Test 2: ATM Simulation (30 minutes) - 200 concurrent simulated ATM sessions - Each session: balance check, withdrawal, receipt generation - 5-second think time between operations - Target: 95th percentile response < 150 ms

Test 3: Sustained Load (2 hours) - Continuous Test 2 workload - Monitor buffer pool hit ratios and response times - Hit ratios should stabilize within 20 minutes (cache warm-up) - No degradation trend after warm-up

Test 4: Peak Load (30 minutes) - Double concurrent sessions to 400 - Verify graceful degradation (linear, not exponential) - Target: 95th percentile response < 400 ms under 2x load

Results After Tuning

After implementing the redesigned configuration and running the validation tests:

Metric	Before (Defaults)	After (Tuned)	Target	Met?
BP_CRITICAL hit ratio	78% (shared)	99.6%	> 99%	Yes
BP_INDEXES hit ratio	78% (shared)	99.9%	> 99%	Yes
BP_TRANSACTIONS hit ratio	78% (shared)	87.2%	> 80%	Yes
Sort overflow rate	18%	1.8%	< 3%	Yes
Package cache hit ratio	82%	97.3%	> 95%	Yes
Average OLTP response	450 ms	8 ms	< 100 ms	Yes
95th pct OLTP response	1,200 ms	35 ms	< 200 ms	Yes
Dirty page steals/hour	12,400	22	< 100	Yes

The transformation is dramatic. Average response time dropped from 450 ms to 8 ms — a 56x improvement — on the same hardware with the same data.
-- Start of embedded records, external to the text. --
Relaxed structures from a DFT study of S on C's site in C (Fd-3m)

They can include metastable forms and reference structures, such as a clean host or a free molecule. Learned potentials proposed many of the starting structures, and made any amorphous part.

A periodic cell (C255S, charge +2), relaxed in HSE06:
256
Lattice="-7.0907 7.0907 7.0907 7.0907 -7.0907 7.0907 7.0907 7.0907 -7.0907" pbc="T T T"
C 6.203 6.203 -6.2
C 7.088 5.318 -5.316
C 5.318 7.09 -5.315
C 6.202 4.432 -4.431
C 4.432 6.204 -4.43
C 3.548 3.546 -3.545
C 7.087 3.546 -3.545
C 5.318 5.318 -3.545
C 3.547 7.092 -3.545
C 2.665 2.661 -2.657
C 6.202 2.658 -2.659
C 9.734 2.66 -2.657
C 4.433 4.432 -2.659
C 7.972 4.433 -2.66
C 2.663 6.209 -2.659
C 6.204 6.204 -2.66
C 4.432 7.978 -2.66
C 3.548 1.772 -1.772
C 7.087 1.773 -1.772
C 1.782 3.549 -1.769
C 5.318 3.544 -1.774
C 8.856 3.549 -1.769
C 3.547 5.318 -1.774
C 7.089 5.317 -1.774
C 1.773 7.092 -1.774
C 5.317 7.09 -1.776
C 3.544 8.863 -1.776
C 10.604 1.779 -1.741
C 2.663 0.887 -0.884
C 6.202 0.886 -0.886
C 9.731 0.88 -0.868
C 0.904 2.665 -0.868
C 4.433 2.659 -0.886
C 7.972 2.658 -0.884
C 2.663 4.434 -0.884
C 6.204 4.427 -0.89
C 0.888 6.209 -0.884
C 4.432 6.202 -0.89
C 2.657 7.978 -0.89
C 0.003 -0.004 0.007
C 3.546 0.002 0
C 7.088 0.001 0.001
C 10.632 -0.004 0.01
C 1.781 1.772 0.009
C 5.318 1.773 0
C 8.854 1.773 0.009
C 0.003 3.549 0.01
C 3.547 3.544 0.001
C 7.089 3.543 0
C 1.773 5.318 0.001
C 5.317 5.309 -0.008
C -0.002 7.092 0.001
C 3.541 7.087 -0.007
C 1.764 8.863 -0.008
C 2.656 -0.882 0.884
C 6.203 -0.882 0.885
C 9.747 -0.889 0.891
C 0.888 0.887 0.891
C 4.432 0.888 0.886
C 7.972 0.886 0.891
C 11.52 0.884 0.893
C -0.885 2.661 0.893
C 2.663 2.659 0.891
C 6.204 2.657 0.886
C 9.748 2.658 0.891
C 0.888 4.434 0.891
C 4.432 4.427 0.885
C 7.979 4.427 0.884
C -0.887 6.209 0.891
C 2.658 6.203 0.886
C 6.21 6.186 0.868
C 0.882 7.978 0.885
C 4.43 7.975 0.871
C 2.64 9.756 0.868
C 0.881 11.525 0.884
C 5.312 7.059 1.741
C 3.513 8.857 1.741
C 3.541 -1.763 1.769
C 7.094 -1.766 1.769
C 10.637 -1.773 1.775
C 1.772 0.002 1.774
C 5.318 0.003 1.772
C 8.862 0.001 1.775
C 0 1.772 1.776
C 3.547 1.773 1.775
C 7.089 1.773 1.775
C 10.635 1.773 1.776
C -1.773 3.546 1.776
C 1.773 3.544 1.775
C 5.317 3.542 1.772
C 8.863 3.543 1.774
C -0.002 5.318 1.775
C 3.541 5.311 1.769
C 7.094 5.308 1.769
C -1.773 7.092 1.775
C 1.765 7.087 1.769
C -0.004 8.863 1.772
C -1.773 10.634 1.775
C 1.762 10.639 1.769
C 9.753 -2.657 2.66
C 2.64 -2.641 2.653
C 6.205 -2.644 2.658
C 0.882 -0.882 2.659
C 4.429 -0.88 2.657
C 7.978 -0.882 2.66
C -0.887 0.887 2.661
C 2.658 0.888 2.66
C 6.203 0.888 2.66
C 9.749 0.886 2.661
C -2.659 2.658 2.661
C 0.886 2.659 2.661
C 4.432 2.657 2.66
C 7.977 2.657 2.66
C -0.887 4.432 2.661
C 2.657 4.427 2.66
C 6.206 4.425 2.657
C -2.658 6.204 2.66
C 0.882 6.203 2.66
C 4.43 6.189 2.658
C -0.888 7.977 2.66
C 2.643 7.975 2.658
C -2.658 9.749 2.66
C 0.879 9.751 2.657
C 7.122 -3.514 3.54
C 1.764 -1.764 3.546
C 5.318 -1.762 3.546
C 8.872 -1.764 3.545
C -0.002 0.002 3.546
C 3.544 0.003 3.546
C 7.091 0.003 3.545
C -1.773 1.773 3.546
C 1.772 1.773 3.546
C 5.318 1.773 3.546
C 8.863 1.773 3.546
C -3.544 3.544 3.546
C -0.002 3.544 3.546
C 3.544 3.542 3.545
C 7.091 3.542 3.546
C -1.773 5.318 3.546
C 1.763 5.309 3.545
C 5.318 5.307 3.546
C -3.543 7.09 3.546
C -0.004 7.09 3.545
C 3.513 7.059 3.54
C -1.773 8.863 3.546
C 1.762 8.863 3.546
C 3.513 -3.514 3.552
C 4.43 -2.644 4.433
C 7.995 -2.641 4.438
C 2.657 -0.882 4.431
C 6.206 -0.88 4.434
C 0.886 0.886 4.43
C 4.432 0.888 4.431
C 7.977 0.888 4.432
C -0.887 2.658 4.43
C 2.658 2.657 4.432
C 6.203 2.657 4.431
C 9.749 2.659 4.43
C -2.659 4.432 4.43
C 0.882 4.427 4.432
C 4.429 4.425 4.434
C 7.978 4.427 4.431
C -4.428 6.202 4.431
C -0.888 6.204 4.432
C 2.64 6.186 4.438
C 6.205 6.189 4.433
C -2.658 7.978 4.431
C 0.879 7.975 4.434
C 6.293 -4.342 4.521
C 4.342 7.887 4.521
C 3.541 -1.766 5.322
C 7.094 -1.763 5.322
C 1.773 0.001 5.316
C 5.317 0.003 5.319
C 0 1.773 5.315
C 3.547 1.773 5.317
C 7.089 1.773 5.317
C -1.773 3.546 5.315
C 1.772 3.543 5.317
C 5.318 3.542 5.319
C 8.862 3.544 5.316
C -3.544 5.318 5.316
C -0.002 5.317 5.317
C 3.541 5.308 5.322
C 7.094 5.311 5.322
C -5.311 7.087 5.322
C -1.773 7.092 5.317
C 1.762 7.087 5.322
C 7.122 -5.324 5.35
C 5.312 -3.514 5.35
C 5.323 7.059 5.35
C 6.205 -6.206 6.22
C 4.43 -4.43 6.22
C 2.658 -2.658 6.206
C 6.21 -2.641 6.223
C 0.888 -0.889 6.2
C 4.432 -0.882 6.206
C -0.885 0.884 6.198
C 2.663 0.886 6.2
C 6.204 0.888 6.205
C -2.661 2.661 6.198
C 0.888 2.658 6.2
C 4.432 2.657 6.205
C 7.972 2.659 6.2
C -4.435 4.434 6.2
C -0.888 4.433 6.2
C 2.656 4.427 6.207
C 6.203 4.427 6.206
C -6.204 6.203 6.206
C -2.66 6.209 6.2
C 0.881 6.202 6.207
C 4.425 6.186 6.223
C 5.318 -5.318 7.101
C 3.541 -3.542 7.098
C 1.773 -1.773 7.091
C 5.317 -1.764 7.1
C 0.003 -0.004 7.081
C 3.547 0.001 7.09
C -1.773 1.773 7.08
C 1.781 1.773 7.082
C 5.318 1.773 7.091
C -3.549 3.549 7.081
C 0.003 3.549 7.084
C 3.546 3.543 7.091
C 7.088 3.544 7.09
C -5.319 5.318 7.091
C -1.772 5.327 7.082
C 1.772 5.317 7.091
C 5.318 5.309 7.1
C 4.432 -2.657 7.981
C 2.663 -0.889 7.975
C 0.904 0.88 7.959
C 4.433 0.886 7.977
C -0.885 2.66 7.962
C 2.663 2.658 7.976
C 6.202 2.659 7.977
C 0.887 4.433 7.976
C 4.431 4.427 7.982
C -2.665 4.45 7.959
C 0.031 1.778 8.832
C -1.767 3.577 8.832
C 3.547 -1.773 8.865
C 1.782 -0.004 8.86
C 3.548 1.773 8.863
C 1.779 3.549 8.86
C 2.663 -2.663 9.75
C 0.904 -0.905 9.744
C -0.797 0.797 9.66
C 2.665 0.884 9.748
C -2.749 2.748 9.66
C 0.901 2.66 9.748
C 1.781 -1.782 10.637
C 0.031 -0.032 10.642
S -1.773 1.773 10.636
C 1.783 1.773 10.636
C 0.901 0.885 11.524

A periodic cell (C255S, charge +1, net moment 1 μB), relaxed in HSE06:
256
Lattice="-7.0907 7.0907 7.0907 7.0907 -7.0907 7.0907 7.0907 7.0907 -7.0907" pbc="T T T"
C 6.202 6.203 -6.202
C 7.089 5.319 -5.317
C 5.317 7.09 -5.315
C 6.203 4.431 -4.431
C 4.432 6.204 -4.43
C 3.548 3.546 -3.545
C 7.088 3.545 -3.546
C 5.318 5.318 -3.545
C 3.548 7.094 -3.544
C 2.664 2.661 -2.657
C 9.736 2.659 -2.657
C 4.433 4.432 -2.659
C 7.974 4.432 -2.661
C 2.665 6.211 -2.658
C 6.204 6.204 -2.661
C 4.433 7.978 -2.66
C 2.659 9.75 -2.659
C 3.547 1.773 -1.772
C 7.087 1.772 -1.772
C 5.318 3.542 -1.775
C 8.857 3.547 -1.771
C 1.785 3.552 -1.767
C 3.548 5.32 -1.773
C 7.09 5.316 -1.776
C 1.774 7.094 -1.773
C 5.319 7.09 -1.776
C 3.545 8.864 -1.774
C 10.591 1.772 -1.739
C 2.661 0.888 -0.885
C 6.202 0.886 -0.885
C 9.725 0.881 -0.861
C 0.911 2.667 -0.861
C 4.433 2.658 -0.886
C 7.972 2.657 -0.884
C 2.665 4.436 -0.883
C 6.204 4.425 -0.893
C 0.889 6.211 -0.882
C 4.434 6.203 -0.89
C 2.658 7.979 -0.889
C -0.002 0.001 0.002
C 3.545 0.001 0
C 7.087 0 0.002
C 10.629 -0.006 0.013
C 1.783 1.774 0.012
C 5.317 1.772 0
C 8.851 1.771 0.013
C 3.548 3.544 0.002
C 7.089 3.542 -0.002
C 0.005 3.552 0.013
C 1.774 5.32 0.002
C 5.319 5.306 -0.012
C -0.001 7.094 0.002
C 3.543 7.089 -0.005
C 1.766 8.864 -0.006
C 2.656 -0.883 0.885
C 6.202 -0.884 0.886
C 9.745 -0.889 0.894
C 0.887 0.888 0.889
C 4.431 0.887 0.887
C 7.97 0.886 0.894
C 11.519 0.885 0.893
C -0.885 2.661 0.893
C 2.665 2.659 0.893
C 6.203 2.657 0.887
C 9.747 2.657 0.891
C 0.889 4.436 0.894
C 4.433 4.427 0.885
C 7.98 4.425 0.883
C -0.886 6.211 0.894
C 2.658 6.205 0.887
C 6.209 6.18 0.862
C 0.883 7.979 0.886
C 4.431 7.975 0.873
C -0.888 9.75 0.887
C 2.646 9.751 0.874
C 0.883 11.524 0.885
C 5.318 7.057 1.729
C 3.543 -1.767 1.771
C 7.092 -1.767 1.771
C 10.637 -1.774 1.776
C 1.771 0.001 1.773
C 5.317 0.002 1.773
C 8.861 0.001 1.777
C 0 1.773 1.775
C 3.548 1.773 1.776
C 7.087 1.772 1.776
C 10.635 1.772 1.776
C -1.773 3.546 1.776
C 1.774 3.544 1.776
C 5.318 3.542 1.772
C 8.864 3.542 1.774
C -0.002 5.32 1.777
C 3.542 5.313 1.771
C 7.096 5.306 1.767
C -1.773 7.094 1.776
C 1.767 7.089 1.771
C -0.003 8.864 1.773
C 3.527 8.862 1.755
C -1.773 10.633 1.776
C 1.766 10.638 1.771
C 9.753 -2.657 2.661
C 2.646 -2.647 2.658
C 6.205 -2.646 2.66
C 0.883 -0.884 2.659
C 4.43 -0.882 2.658
C 7.978 -0.882 2.662
C -0.887 0.886 2.66
C 2.659 0.887 2.659
C 6.203 0.887 2.661
C 9.749 0.887 2.661
C -2.658 2.658 2.661
C 0.886 2.658 2.661
C 4.432 2.657 2.661
C 7.976 2.658 2.66
C -0.888 4.432 2.661
C 2.657 4.428 2.661
C 6.205 4.426 2.657
C -2.658 6.204 2.66
C 0.882 6.203 2.662
C 4.429 6.192 2.657
C -0.888 7.978 2.661
C 2.645 7.975 2.66
C -2.658 9.748 2.661
C 0.881 9.751 2.658
C 3.527 -3.528 3.547
C 7.123 -3.502 3.546
C 1.766 -1.767 3.545
C 5.318 -1.764 3.546
C 8.875 -1.761 3.547
C -0.001 0.001 3.545
C 3.545 0.002 3.545
C 7.091 0.003 3.547
C -1.773 1.772 3.546
C 1.772 1.772 3.545
C 5.318 1.773 3.546
C 8.863 1.773 3.546
C -3.543 3.543 3.546
C -0.003 3.542 3.546
C 3.544 3.542 3.546
C 7.091 3.543 3.546
C -1.774 5.318 3.546
C 1.76 5.306 3.547
C 5.316 5.309 3.544
C -3.544 7.09 3.546
C -0.004 7.09 3.547
C 3.501 7.058 3.546
C -1.773 8.863 3.546
C 1.763 8.863 3.546
C 4.431 -2.646 4.434
C 8.001 -2.635 4.437
C 2.658 -0.884 4.43
C 6.206 -0.88 4.434
C 0.886 0.886 4.43
C 4.433 0.887 4.431
C 7.977 0.888 4.432
C -0.888 2.657 4.431
C 2.658 2.657 4.431
C 6.204 2.658 4.432
C -2.66 4.431 4.431
C 0.879 4.425 4.433
C 4.429 4.426 4.434
C 7.977 4.429 4.43
C -4.43 6.203 4.43
C -0.889 6.204 4.432
C 2.634 6.18 4.437
C 6.198 6.197 4.426
C -2.659 7.977 4.432
C 0.879 7.975 4.434
C -0.888 9.748 4.431
C 6.301 -4.301 4.53
C 4.3 7.88 4.53
C 3.543 -1.767 5.32
C 7.096 -1.76 5.324
C 1.774 0 5.315
C 5.319 0.003 5.319
C 0 1.772 5.315
C 3.548 1.772 5.315
C 7.089 1.773 5.318
C -1.774 3.545 5.316
C 1.77 3.542 5.317
C 5.317 3.543 5.319
C 8.862 3.545 5.317
C -3.546 5.319 5.317
C -0.004 5.316 5.318
C 3.539 5.306 5.324
C 7.089 5.317 5.317
C -5.317 7.092 5.317
C -1.774 7.091 5.318
C 1.759 7.085 5.324
C 7.122 -5.301 5.35
C 5.318 -3.501 5.352
C 5.3 7.059 5.35
C 6.198 -6.199 6.212
C 4.429 -4.43 6.217
C 2.658 -2.659 6.204
C 6.209 -2.635 6.23
C 0.889 -0.89 6.198
C 4.434 -0.882 6.206
C -0.884 0.884 6.198
C 2.665 0.886 6.198
C 6.204 0.888 6.205
C -2.661 2.66 6.2
C 0.887 2.657 6.201
C 4.432 2.658 6.205
C 7.974 2.659 6.202
C -4.434 4.434 6.202
C -0.889 4.432 6.202
C 2.655 4.425 6.208
C 6.202 4.429 6.206
C -2.66 6.207 6.202
C 0.879 6.201 6.208
C 4.423 6.179 6.23
C 5.315 -5.316 7.1
C 3.542 -3.543 7.096
C 1.774 -1.775 7.089
C 5.319 -1.761 7.103
C 0.006 -0.006 7.078
C 3.548 0.001 7.089
C -1.773 1.772 7.082
C 1.784 1.771 7.079
C 5.318 1.773 7.091
C -3.548 3.547 7.085
C 0.001 3.547 7.085
C 3.546 3.542 7.092
C 7.089 3.545 7.09
C -5.32 5.32 7.089
C -1.774 5.324 7.085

The only change was how memory was organized.

Key Lessons

Defaults are designed for generality, not your workload. STMM tried to optimize globally but could not understand that ACCOUNTS and AUDIT_LOG have fundamentally different access patterns. Manual separation of critical from non-critical was essential.
On constrained hardware, prioritize ruthlessly. With only 32 GB, every MB matters. The critical working set (841 MB) got guaranteed, fixed-size pools. Everything else got STMM-managed pools that could flex. The batch workload was explicitly deferred — no memory was wasted on tables that would not be accessed during a DR scenario.
Fix all the memory problems, not just buffer pools. The original system had three distinct problems: low buffer pool hit ratios, sort overflows, and package cache misses. Fixing only the buffer pools would have left the other two problems degrading performance. The sort overflow fix alone (from 18% to 1.8%) eliminated thousands of disk I/O operations per hour.
32 GB is enough for OLTP. The critical insight: you do not need to cache 2.1 TB of data. You need to cache the 841 MB that OLTP transactions actually touch. The vast majority of the 2.1 TB is historical data that the DR workload never accesses. Understanding your working set is more important than having massive memory.
Test before you need it. The quarterly validation tests ensure that the DR site will actually perform when a real disaster occurs. Without testing, the team would not have discovered the default configuration's 450 ms response time until an actual failover — when it would be too late to tune.